Since that time — without a break — Branch has been paying his dues, learning more about the music from Chicago greats including guitarists Buddy Scott, Buster Benton and Johnny Littlejohn, as well as harp legends Bell, Wells and Big John Wrencher.

Branch, one of the blues' most articulate spokesmen, addresses the music with great reverence. His love for the blues and its artists defines his life. And his dedication to the music is reflected, in part, in his recordings, his zest for live performing and in his maintenance of a tough gigging schedule.

While still learning at the feet of Dixon, Branch formed the Sons of Blues — the SOB's. The band immediately began exporting blues to Europe as new bluebloods. The SOB's also re-introduced the blues to young, black audiences at clubs on Chicago's South Side. The band continues these missions today, with Branch going a step further and passing blues on to even younger generations through the Blues In the Schools program he helped found in 1978.

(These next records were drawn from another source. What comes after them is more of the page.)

Simulation summary

Compound, Symmetry, System, Method, Remark, Result, experiment
Ga8P3As2Sb3, Pm, +1.2% biaxial strain parallel to (100), DFT (PBE), -, lattice constant a 7.110 Å; lattice constant b 8.352 Å; lattice constant c 7.234 Å; density 4.788 g/cm³; mean distance to the nearest neighbour 2.484 Å; shortest distance from Sb to its first shell of neighbours 2.607 Å, -
In2GaAlSb4, Pmm2, -2% uniaxial strain along [010], DFT-LDA, -, lattice constant a 4.443 Å; lattice constant b 8.703 Å; lattice constant c 6.328 Å; density 5.520 g/cm³; mean distance to the nearest neighbour 2.673 Å; shortest distance from Sb to its first shell of neighbours 2.629 Å, -
Nb5Ta5Si6, I-4, +1.6% biaxial strain parallel to (001), DFT (PBE), -, lattice constant a 6.681 Å; lattice constant c 11.79 Å; density 9.706 g/cm³; mean distance to the nearest neighbour 2.594 Å; shortest distance from Nb to its first shell of neighbours 2.605 Å; longest distance from Nb to its first shell of neighbours 3.268 Å, -
SnPb2Se3, Pmmm, at 4.5 gigapascals, DFT (PBEsol), -, lattice constant a 3.589 Å; lattice constant b 7.190 Å; lattice constant c 10.79 Å; density 9.182 g/cm³; mean distance to the nearest neighbour 3.090 Å; shortest distance from Pb to its first shell of neighbours 3.106 Å, -
Si2CO6, C2, -1% biaxial strain in the (001) plane, DFT-LDA, -, lattice constant a 7.398 Å; lattice constant b 4.754 Å; lattice constant c 5.073 Å; density 3.057 g/cm³; mean distance to the nearest neighbour 1.478 Å; shortest distance from O to its first shell of neighbours 1.375 Å, -
TiNbSr2O6, P4/mmm, -, DFT (PBE), -, lattice constant a 4.007 Å; lattice constant c 8.007 Å; density 5.322 g/cm³; mean distance to the nearest neighbour 2.149 Å, -
BaSrHf2O6, P4/mmm, at 5 GPa, DFT (PBE), -, lattice constant a 4.138 Å; lattice constant c 8.276 Å; density 7.943 g/cm³; mean distance to the nearest neighbour 2.231 Å; shortest distance from O to its first shell of neighbours 2.042 Å; longest distance from O to its first shell of neighbours 2.096 Å, -
Pt4Si3Ge, Pm, -3% biaxial strain in the (001) plane, DFT (r2SCAN), -, lattice constant a 5.499 Å; lattice constant b 3.515 Å; lattice constant c 6.198 Å; density 12.99 g/cm³; mean distance to the nearest neighbour 2.419 Å; shortest distance from Pt to its first shell of neighbours 2.389 Å, -
GeSi2N4, Cc, -, DFT (PBEsol), -, lattice constant a 6.538 Å; lattice constant b 9.332 Å; lattice constant c 5.686 Å; density 4.320 g/cm³; mean distance to the nearest neighbour 1.754 Å; β of the conventional cell 125.0 °, -
NiSm3Si2, Pnma, -, DFT (PBE), -, lattice constant a 11.54 Å; lattice constant b 4.187 Å; lattice constant c 11.52 Å, -
Co2La2Ca, C2/c, -, DFT (PBE), -, lattice constant a 11.85 Å; lattice constant b 6.129 Å; lattice constant c 7.598 Å; β of the conventional cell 105.0 °, -
zincblende ZnS, F-43m, at 1.5 gigapascals, DFT (PBE), -, lattice constant a 5.414 Å; density 4.079 g/cm³; mean distance to the nearest neighbour 2.344 Å; shortest distance from S to its first shell of neighbours 2.344 Å; longest distance from S to its first shell of neighbours 2.344 Å; change in volume -2.063 %, "ZnS (F-43m) at ambient pressure: a = 5.41 Å (quoted from Landolt-Börnstein); ZnS (sphalerite, F-43m) at ambient pressure: density 4 g/cm³ (natural, 1.18 wt% Fe)"
Al3Ga3N5P, P3m1, +1% [1-100] uniaxial strain, DFT (PBE), -, lattice constant a 3.289 Å; lattice constant c 16.15 Å; density 4.319 g/cm³; mean distance to the nearest neighbour 1.977 Å; shortest distance from P to its first shell of neighbours 2.224 Å; longest distance from P to its first shell of neighbours 2.390 Å, -
SnVS4, P3m1, -0.5% biaxial strain parallel to (0001), PBE+D3(BJ), -, lattice constant a 3.453 Å; lattice constant c 11.45 Å; density 4.182 g/cm³; mean distance to the nearest neighbour 2.464 Å; shortest distance from V to its first shell of neighbours 2.400 Å; longest distance from V to its first shell of neighbours 2.406 Å, -
InSc4N5, R-3m, +1.5% biaxial strain parallel to (10-10), DFT (PBE), -, lattice constant a 3.225 Å; lattice constant c 39.87 Å; density 5.004 g/cm³; mean distance to the nearest neighbour 2.264 Å; shortest distance from N to its first shell of neighbours 2.247 Å; longest distance from N to its first shell of neighbours 2.362 Å, -
Ga3AlP4, R3m, at 4.5 GPa, DFT (PBE), -, lattice constant a 3.827 Å; lattice constant c 74.96 Å; density 3.773 g/cm³; mean distance to the nearest neighbour 2.342 Å; shortest distance from Ga to its first shell of neighbours 2.341 Å; longest distance from Ga to its first shell of neighbours 2.348 Å, -
Zr2Hf3C2N3, R3m, -, DFT (PBE), -, lattice constant a 3.260 Å; lattice constant c 39.89 Å; density 10.64 g/cm³; mean distance to the nearest neighbour 2.282 Å; shortest distance from N to its first shell of neighbours 2.251 Å; longest distance from N to its first shell of neighbours 2.372 Å, -
Ti5Cr2Rh, I4/mcm, -, DFT (PBE), -, lattice constant a 9.731 Å; lattice constant c 5.226 Å, -
BiSb3Se3Te3, R3m, -, PBE+D3(BJ), -, lattice constant a 4.176 Å; lattice constant c 57.94 Å; density 6.798 g/cm³; mean distance to the nearest neighbour 2.951 Å, -
Zn3Cr4DyO12, Im-3, -, PBE+U, -, lattice constant a 7.427 Å, -
Al8TaTi3, Imm2, -2% biaxial strain parallel to (010), DFT (PBEsol), -, lattice constant a 3.851 Å; lattice constant b 3.998 Å; lattice constant c 23.71 Å; density 4.917 g/cm³; mean distance to the nearest neighbour 2.681 Å; shortest distance from Ta to its first shell of neighbours 2.698 Å, -
Sn2Co3Ag3, R3m, non-spin-polarized, DFT (PBE), -, lattice constant a 4.430 Å; lattice constant c 22.16 Å; density 9.758 g/cm³; mean distance to the nearest neighbour 2.655 Å, -
PbZrS, P4/nmm, -4.5% biaxial strain parallel to (001), DFT (PBEsol), -, lattice constant a 3.796 Å; lattice constant c 8.311 Å; density 9.164 g/cm³; mean distance to the nearest neighbour 2.654 Å; shortest distance from S to its first shell of neighbours 2.638 Å; longest distance from S to its first shell of neighbours 2.765 Å, -
GaRe3, Cmcm, at 6 gigapascals, DFT (PBE), -, lattice constant a 2.814 Å; lattice constant b 11.30 Å; lattice constant c 7.430 Å; density 17.67 g/cm³; mean distance to the nearest neighbour 2.624 Å; mean distance from the Ga site to its 6 nearest neighbours 2.637 Å, -
MnCd4Se5, R3m, at 2 gigapascals, DFT (PBEsol), -, lattice constant a 4.228 Å; lattice constant c 51.42 Å; density 5.630 g/cm³; mean distance to the nearest neighbour 2.567 Å, -
SbGaSe2Te, Cm, +3.6% [001] uniaxial strain, PBE+D3(BJ), doubtful, lattice constant a 18.47 Å; shortest distance from Ga to its first shell of neighbours 2.603 Å; longest distance from Ga to its first shell of neighbours 2.921 Å, -
AgCuAl3, Cm, -, DFT (r2SCAN), -, lattice constant a 8.805 Å; lattice constant b 2.882 Å; lattice constant c 6.910 Å; density 5.518 g/cm³; mean distance to the nearest neighbour 2.642 Å; β of the conventional cell 120.0 °, -
Ga3NSe3, P-62m, at 3 GPa, PBE+D3(BJ), -, lattice constant a 7.234 Å; lattice constant c 3.624 Å; density 4.652 g/cm³; mean distance to the nearest neighbour 2.046 Å; shortest distance from Ga to its first shell of neighbours 1.841 Å; longest distance from Ga to its first shell of neighbours 1.841 Å, -
CrWB2, Amm2, +1.2% biaxial strain in the (100) plane, DFT-LDA, -, lattice constant a 2.951 Å; lattice constant b 3.065 Å; lattice constant c 8.208 Å; density 11.52 g/cm³; mean distance to the nearest neighbour 2.010 Å; shortest distance from B to its first shell of neighbours 1.785 Å, -
AgLi2Cl3, Immm, +2.4% biaxial strain parallel to (100), DFT (PBEsol), -, lattice constant a 3.591 Å; lattice constant b 5.363 Å; lattice constant c 11.46 Å; density 3.434 g/cm³; mean distance to the nearest neighbour 2.559 Å; shortest distance from Li to its first shell of neighbours 2.513 Å, -
TaNbTi2Si4, Pmmm, +0.8% biaxial strain parallel to (010), DFT (PBE), -, lattice constant a 3.605 Å; lattice constant b 4.519 Å; lattice constant c 7.598 Å; density 6.464 g/cm³; mean distance to the nearest neighbour 2.602 Å; shortest distance from Si to its first shell of neighbours 2.584 Å, -
PtRuRe2Si2, Pmn2_1, +0.8% biaxial strain parallel to (010), DFT (PBEsol), -, lattice constant a 3.973 Å; lattice constant b 5.790 Å; lattice constant c 7.146 Å; density 14.64 g/cm³; mean distance to the nearest neighbour 2.368 Å; shortest distance from Re to its first shell of neighbours 2.426 Å, -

Throughout his career, Branch has enjoyed his share of rewards. He received Most Outstanding Blues Harp Player from Living Blues in 1982 and 1993. In addition to the Handy for "Harp Attack," Branch was presented with a Handy Award in the "Keeping the Blues Alive in Education" category in 1990 and 1994. He has also been a part in the PBS documentary "Precious Memories — A Tribute To 47th Street" that won an Emmy and others that have been nominated for Grammys. Branch has been featured on NBC's "Today Show" and on "Sunday Morning with Charles Kuralt." He has also appeared in two movies, "Adventures In Babysitting" and "Next of Kin." He has a speaking role in the latter of the two.

But for all of his seriousness onstage and when he discusses blues, Branch can be a mischievous, fun-loving, even zany character.

It's a Sunday evening in February 1997 in Chicago when the interview tape for this story stops rolling. Branch has had a rough last couple of weeks. He's been playing into the wee hours of the morning frequently at Kingston Mines, Blues Etc. and Artis's on the South Side. In addition to that, just days ago, his close friend Junior Wells died. So Branch does what has, historically, come naturally to many great blues harp players. He has a few stiff drinks. "Corvoisier — it's the flavor of the month," he says sipping cognac from a small snifter. He bangs away briefly on the piano at a friend's apartment — he's a decent piano player. He then heads out for the night to perform at Blues Etc.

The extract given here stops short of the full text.